This week is one of those weeks when fabrication has taken precendence over the facts. It is unhappy reading when the facts are so contrary to the rubbish the Australian magazines choose to publish. These magazines do no journalistic investigations of their own (unlike Billed Bladet in Denmark) but appear to read online sites and make up some twisted version of what they read there. It is disappointing to read these baseless stories and think that some of their readers may believe them.

This week's Woman's Day and the online version of the Mary 'story' as it isn't one to buy - Woman's Day:

Princess Mary's private family hell

Friday, March 30, 2007

Princess Mary has hit an all-time low following a barrage of criticism for sending Prince Christian to school so young.

Eyebrows were raised over Mary's controversial enrolment of her 17-month-old son, with cruel critics accusing the Princess of abandoning her son and not being able to cope with the demands of being a stay-at-home mum.

Insiders say the Princess burst into tears after learning of the backlash, especially as it hadn't even been her decision to enrol Christian.

"Mary basically had no choice," explains a palace insider, who says it was pressure to conform to Danish Royal protocol that forced the move. "Princes Nikolai and Felix did it," the insider adds. "It's normal in Danish society."
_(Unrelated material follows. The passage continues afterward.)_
Relaxed surfaces of Mo3NbN (P4/nmm)

Miller indices refer to the conventional cell with roughly a = 3.1 Å, c = 14.2 Å. A slab's termination, or an adsorbate's site, needn't be the most stable one. Unless it was free, the lattice is the bulk crystal's, which may come from another functional.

Already suffering from feelings of isolation and loneliness as she nears her due date, this latest attack on the Princess has taken a serious toll on her emotional state. Palace staffers say she has been spending hours on the phone tearfully confiding to her family back home that she feels her fairytale life has become a nightmare.WD

There are so many errors, fabrications and internal inconsistencies in the story it is hard to know where to start. Where is the controversy? Not in Denmark, and in Australia? only in Woman's Day. How do we know about Mary making tearful phone calls? We don't. Frederik has been in Denmark, 'at home', since his return from the Galathea 3 Expedition on March 11 and has done a number of official duties in that time (photographic evidence and reports are here on this blog, plus he has also had an audience at Christiansborg in place of the Queen). Mary is not a stay-at-home mum, she is a working mother and has commented on this in the past. It isn't work as most of us know it, but it is her work. Lonely and isolated? Where is the evidence? There is none. It is a real pity the Australian magazines cannot lift their game and work out a better way to report on Mary's life and activities to more accurately reflect what really happens and also reflect the kind of stories most readers would like to see about Mary.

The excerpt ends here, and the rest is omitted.